The proposal, from the Commodity Futures Trading Commission’s Subcommittee on Convergence in Agricultural Commodity Markets, is less sexy than the recent recommendation from a U.S. Senate panel. The panel urged the commission to reform the Chicago Board of Trade wheat futures market by clamping down on participation by index traders.

The CFTC subcommittee thought it would be more “even handed” to acknowledge there are a “number of complicit factors” in the lack of convergence between cash prices and futures, said Jeff Harris, CFTC chief economist and chair of the convergence subcommittee. The group held its second public conference call Thursday to identify a set of possible solutions to improve convergence.

CFTC Chairman Gary Gensler earlier this week told a hearing of the Senate’s Permanent Subcommittee on Investigations that the agency will take aggressive action to fix the CBOT wheat market. The Senate panel has blamed “excessive speculation” by commodity index traders for inflating wheat futures prices relative to cash prices. Cash prices and futures are supposed to converge when futures go into delivery, but cash soft red winter wheat prices have lagged well below futures for at least two years. SRWwheat, traded at the CBOT, is used to make pastries and snack foods.

The concept of a variable storage emerged as the CFTC subcommittee’s top recommendation after other options were ruled out, including a compelled load-out system. Under the proposal, which has yet to be formally written, storage rates could increase or decrease from month to month depending on spreads between the nearby contract and the first deferred contract month.
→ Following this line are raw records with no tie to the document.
| Formula | Symmetry | Functional | Alloy formation enthalpy from the Pmn21 parent compounds LiCuIn4As2S4 and LiCuIn4P2S4 [meV/atom] |
|---|---|---|---|
| Li2Cu2In8As3PS8 | Pm | PBEsol | 0.159 |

DFT results

C10H8Br2Cl2N2Pd (P-1, triclinic) (at p = 2 GPa) was studied in r2SCAN+D3(BJ), where its a-axis length equals 4.723 Å, its unit-cell parameter b equals 7.269 Å, its lattice parameter c equals 8.963 Å, its theoretical density equals 2.751 g/cm3, its avg. NN distance rNN equals 1.324 Å and its minimum distance from H to its nearest neighbors equals 1.076 Å. Measurements on C10H8Br2Cl2N2Pd (P-1) find a = 5.465, b = 6.96, c = 9.592 Å (150 K, X-ray diffraction, on the paper's own axes).
PtNiTa (C2/m, monoclinic) (+3% biaxial strain parallel to (001)) was studied in r²SCAN, where its a-axis length equals 4.836 Å, its unit-cell parameter b equals 8.489 Å, its lattice parameter c equals 8.916 Å, its theoretical density equals 15.78 g/cm3, its avg. NN distance rNN equals 2.566 Å and its minimum distance from Ta to its nearest neighbors equals 2.490 Å.
Within r2SCAN+D3(BJ), C10H12O8 (P-1, triclinic) is found to have an a-axis length of 4.908 Å, a unit-cell parameter b of 7.201 Å, a lattice parameter c of 8.591 Å, a theoretical density of 1.530 g/cm3, an avg. NN distance rNN of 1.167 Å and a minimum distance from C to its nearest neighbors of 1.082 Å.
PdO2F5 (P1, triclinic) (+2.4% strain applied along the [001] axis) was studied in r2SCAN+D3(BJ), where its a-axis length equals 3.971 Å, its unit-cell parameter b equals 4.741 Å, its lattice parameter c equals 6.328 Å, its theoretical density equals 3.934 g/cm3, its avg. NN distance rNN equals 1.730 Å and its minimum distance from F to its nearest neighbors equals 1.900 Å.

DFT results

Ag₃AsK₃Sb (space group No. 160) (pressure: 3 GPa) was studied in DFT-HSE06, where its theoretical min. direct gap equals 1.656 eV and its median optical excitation energy equals 3.691 eV.
Within DD-PBE0, GeNaNbO₆Sr (space group No. 216) is found to have a theoretical min. direct gap of 5.051 eV.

Computed values

kagome FeGe | r2SCAN | elastic stiffness coefficient c13 37.64 GPa | elastic stiffness coefficient c33 221.6 GPa | elastic stiffness coefficient c44 51.18 GPa | largest local spin magnetic moment μ_spin 2.377 μ_B | ν (Hill average) 0.246 | longitudinal sound velocity vl (polycrystalline) 5.328 km s⁻¹ [measured: ordered moment 1.7 μB (for Fe, roughly)]
Hg3SnSe4 (I-42m, #121), under uniaxial strain of -1% in the [100] direction | MACE-MPA-0 (machine-learned potential) | energy relative to the unstrained structure 0.084 meV per atom | uniaxial stress (tension positive) -0.086 GPa
Zn7Ta (Fm-3m, #225), under uniaxial strain of +1.5% in the [111] direction | optB88-vdW | N(E) within ~0.2 eV of EF 0.301 states/eV per atom
CuAu-ordered CuInS2 (P-4m2), +0.5% uniaxial strain along [110] | rMS-RPBEl | energy relative to the unstrained structure 0.040 meV per atom | uniaxial stress (tension positive) 0.224 GPa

AlPt3Mg3 (Cmmm)
functional: r2SCAN
permittivity at 633 nm (ε1): -9.6
permittivity at 633 nm (ε2): 10

NiY2B4O10 (P21/c)
functional: r²SCAN+U
elastic constant (C44): 134 GPa
elastic constant (C55): 130 GPa
elastic constant (C66): 114 GPa
elastic constant (C15): -1.2 GPa
elastic constant (C25): -4.5 GPa
elastic constant (C35): 3.3 GPa

BaIrGe2 (Cmcm)
functional: r2SCAN
unscreened plasma energy of free electrons: 3.85 eV
least unscreened plasma energy over polarisations: 2.20 eV
lowest plasmon: 12.11 eV
plasmonic quality −ε1/ε2 at 633 nm: 0.14
sunlight absorbed by an opaque piece: 46 %
daylight through a 10 nm film: 36 %

UCrBiO6 (P-31c)
functional: r²SCAN+U
mean Bader charge (Bi): 2.08 e
mean Bader charge (Cr): 1.87 e
mean Bader charge (U): 2.98 e
mean Bader charge (O): -1.16 e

Formula  Space group  Case  Method  Result
Sr2MnZnO2S2  Cm  -  PBEsol  transverse wave speed cT in a polycrystalline solid 2.658 km s⁻¹; Debye characteristic temperature from elastic data 333.0 K
Sc3Hf2AlRh6  Immm  -3.6% biaxial strain in the (010) plane, other dimensions held  MACE-MPA-0 (machine-learned potential)  strain energy per atom 50.30 meV per atom; ⟨σ∥⟩ (tension positive) -15.00 GPa
CaGeIn4Se8  R3m  -  HSE06  atomic volume 27.8 Å³/atom
AlB2N2P  I-4m2  -3% uniaxial strain along [110]  PBEsol  calculated lowest direct band-gap energy E_dir 0.986 eV
GaSbNP  P3m1  -  r2SCAN  E_f 0.11 eV per atom
BeZn3S4  I-42m  -  HSE06  calculated energy band gap 4.02 eV
Fe2Pd3Ag  P4/mmm  -  v2-sregTM  density of states N(E) averaged over approximately EF ± 0.4 eV 0.735 states/eV per atom; spin polarisation of the electronic states near the Fermi level -58.79 %; largest on-site spin moment 3.085 Bohr magnetons
Mg2LaYSc2Pt4  C222  -  PET-MAD-S 1.6 (machine-learned potential)  bulk modulus B 92 GPa
NbW2Mo  F-43m  -  PBEsol  polarization-averaged intraband plasma energy 7.452 eV; ρ0λ averaged over transport directions 7.833 10⁻¹⁶ Ω m²; ν (Hill average) 0.306; longitudinal sound speed in the polycrystalline material 5.525 km s⁻¹; transverse wave speed cT in a polycrystalline solid 2.922 km s⁻¹; Debye characteristic temperature from elastic data 386.2 K
SnI2 (tin(II) iodide)  C2/m  -  LDA  softest optical mode frequency at q = 0 (negative if unstable) 23.93 cm⁻¹
cubic Mn2RuSn  F-43m  -1.5% biaxial strain in the (111) plane  BEEF-vdW  atomic volume 15.4 Å³/atom
LaPtZn  P-6m2  -  PBEsol  bulk modulus B 92 GPa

Calculated properties

According to r2SCAN, a single titanium impurity atom in Fe-Co-Sn compound Fe₂CoSn (space group F4̄3m, cubic) has a heat of solution of Ti of -1.27 eV, a heat of solution of Ti at saturation of -0.52 eV and a change of volume by one atom of Ti of -3.6 Å³.

According to r2SCAN, a dilute Ti solute in Hf4N5 (space group I4/m) has a heat of solution of Ti of -1.93 eV, a heat of solution of Ti at saturation of 0.46 eV and a change of volume by one atom of Ti of -3.1 Å³.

First-principles data

NbLi$_{2}$AsO$_{6}$ (space group R3, No. 146), tungsten atom occupying a niobium lattice site, 1 out of 4; r2SCAN (remark: doubtful); net magnetic moment of the simulation cell (spin only): 1 Bohr magnetons
Ta$_{3}$Ti$_{3}$C$_{4}$Si$_{2}$ (space group P3m1, No. 156), neutral missing tantalum atom (site 1 of 3), 48-atom supercell; PBE; density of states within about 0.4 eV of the Fermi energy: 0.334 states/eV per atom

Simulation summary

| Formula | Symmetry | Theory | Contrast of the mask's dense lines [%] | Mask's difference in best focus between two pitches [nm] |
|---|---|---|---|---|
| Hg<sub>2</sub>ZnIn<sub>6</sub>P<sub>7</sub>S<sub>2</sub> | Imm2 | Meep, on r2SCAN+rVV10 | 93.2 | 8.2 |
| Nb<sub>5</sub>GeSb<sub>2</sub> | I4/mcm | Meep, on r2SCAN+rVV10 | 95.9 | 5.5 |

Formula, Case, Theory, Remark, Energy relative to the polar orthorhombic Pca2_1 film [meV per formula unit]
"gadolinium-doped Hf0.5Zr0.5O2 in the polar Pca2_1 phase, Gd on 6.25% of cation sites with compensating V_O on 1.56% of O sites", "clamped to the polar phase's (001) plane at -3% biaxial strain, in its own lowest orientation, one quasi-random Hf15Zr15Gd2O63 cell", r²SCAN, not checked against measurements, -59.8
"tetragonal Hf0.5Zr0.5O2:Ce (P42/nmc, Ce at 6.25% of cations)", "clamped to the polar phase's (111) plane at +3% biaxial strain, in its own lowest orientation, one quasi-random Hf15Zr15Ce2O64 cell", GGA-PBEsol, "the same calculation in r2SCAN+rVV10 missed its lab check; the tetragonal cell is distorted, and is tetragonal only on average", -3.3
monoclinic (P21/c) Hf0.5Zr0.5O2 with Si on 6.25% of the cation sites, "clamped to the polar phase's (111) plane at -1% biaxial strain, in its own lowest orientation, one quasi-random Hf15Zr15Si2O64 cell", HSE06 on r2SCAN+rVV10 geometries, not checked against measurements; the monoclinic phase is strongly distorted, -33.0
"tetragonal (P42/nmc) phase of ZrO2 doped with Ba on 3.12% of cation sites, with 1.56% of the O sites vacant for charge compensation", "clamped to the polar phase's (111) plane at 0% biaxial strain, in its own lowest orientation, one quasi-random Zr31BaO63 cell", DFT-LDA, the same calculation in r2SCAN+rVV10 missed its lab check, 12.3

Calculated properties

Calculations on Mo6InAs in Pm-3 with PET-OMAD-S (machine-learned potential) yield a bulk modulus of 234 GPa.

With PBEsol, we obtain for zinc-blende ZnS in F-43m a bulk modulus of 78 GPa. As measured, it has a bulk modulus of 77.1 GPa.

With PBE, we obtain for AlN a mean high-frequency relative permittivity of 4.509, a static refractive index n(0) averaged over directions of 2.123 and a Δn (n_e − n_o) of 0.054. Measurements on it find an electronic permittivity of 4.6 and a refractive index of 2.11 (at 1550 nm, 300 K).

With PET-OMAD-S (machine-learned potential), we obtain for HfNb3Si4 in Pmmm (remark: without LO-TO splitting) a top zone-centre optical mode of 388 1/cm.

Calculations on BN in P-6m2 (-1.5% biaxial strain in the (0001) plane) with GFN1-xTB (tight binding) (remark: doubtful) yield a direction-averaged hole mass m_h (harmonic mean) of 1.794 m₀.

With PBEsol, we obtain for RuFe4 in Fmmm a unit-cell parameter a of 2.817 Å, a length of lattice vector b of 4.138 Å, a lattice parameter c of 20.08 Å, a calculated density of 9.208 g/cc, an average nearest-neighbour interatomic distance of 2.416 Å and a shortest Fe–neighbor distance in the first coordination shell of 2.395 Å.

Calculations on cubic TiRu in Pm-3m, No. 221 (in the HfRu lattice) with r2SCAN yield an average nearest-neighbour interatomic distance of 2.793 Å and an average nearest-neighbor distance at the 8-coordinate Ti site of 2.793 Å.

Calculations on LiMo3S6 in P-3m1 (at 1.5 GPa) with PBE+D3(BJ) yield a mean density of states in a window of roughly ±0.2 eV centred on E_F of 0.544 states/eV per atom.

Calculations on trigonal SnSi4C5 in P3m1, No. 156 with GFN1-xTB (tight binding) yield a single-crystal elastic constant C13 of 80.28 GPa, a single-crystal elastic constant C33 of 421.7 GPa, a single-crystal elastic constant C44 of 92.60 GPa, a ν (Hill average) of 0.246, an estimated Vickers hardness (empirical correlation) of 18.40 GPa and a longitudinal sound speed in the polycrystalline material of 9.336 km/s.

Calculations on rhombohedral Hf8O13 in R-3, No. 148 (biaxially strained by +0.8% in the (10-10) plane) with PBEsol (remark: doubtful) yield an effective mass of electrons of 0.69 m₀.

Calculations on hexagonal In2SbBr in P-6m2, No. 187 (at 3 GPa) with PBE+D3(BJ) yield a calculated density of 7.038 g/cc, an average nearest-neighbour interatomic distance of 3.002 Å, a shortest Sb–neighbor distance in the first coordination shell of 3.146 Å, a largest Sb–ligand distance in the first coordination shell of 3.146 Å and a volume strain ε_V of -37.65 %.

With PBEsol, we obtain for rhombohedral ScGaO3 in R32, No. 155 (R32 ordered phase, 12% dissimilar pairs) a total-energy difference E − E(ordered R3c) of -2.786 meV per atom.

If the spread was 85% of full carry, the storage rate would be increased by 5/100 cent per bushel per day after the end of the delivery period, according to CBOT’s initial concept proposal. The subcommittee hasn’t finalized what would trigger adjustments or how much rates would be adjusted. Higher storage charges could encourage people to make delivery earlier, as opposed to holding onto wheat to reap the benefits of carry charges. Carry is the cost of taking delivery of the grain and includes storage, insurance and interest. Dynamic storage rates would add “some complexity to the market,” said Dave Lehman, director of commodity research
and product development for CME Group Inc. (CME), parent company of the CBOT.

However, the market would be able to adapt, he said on the conference call. The subcommittee said it won’t recommend the CFTC’s full Agricultural Advisory Committee consider compelled load-out or switching the par delivery point to the Mississippi River Gulf, an export hub.

Compelled load-out is a system that would require holders of long positions to load out physical grain from delivery elevators. However, two ideas will be forwarded to the full CFTC committee for more study, the subcommittee said. They are the concepts of a cash-settled market and a devaluing of delivery certificates as time passes from contract expiration. In a cash settled market, the final settlement price of a futures contract can be determined using an index of cash prices.

The subcommittee is expected to send its recommendations to the full committee in late September following the expiration of the September contract month. Members are waiting to see how previously approved changes to the CBOT wheat contract affect convergence of the September contact.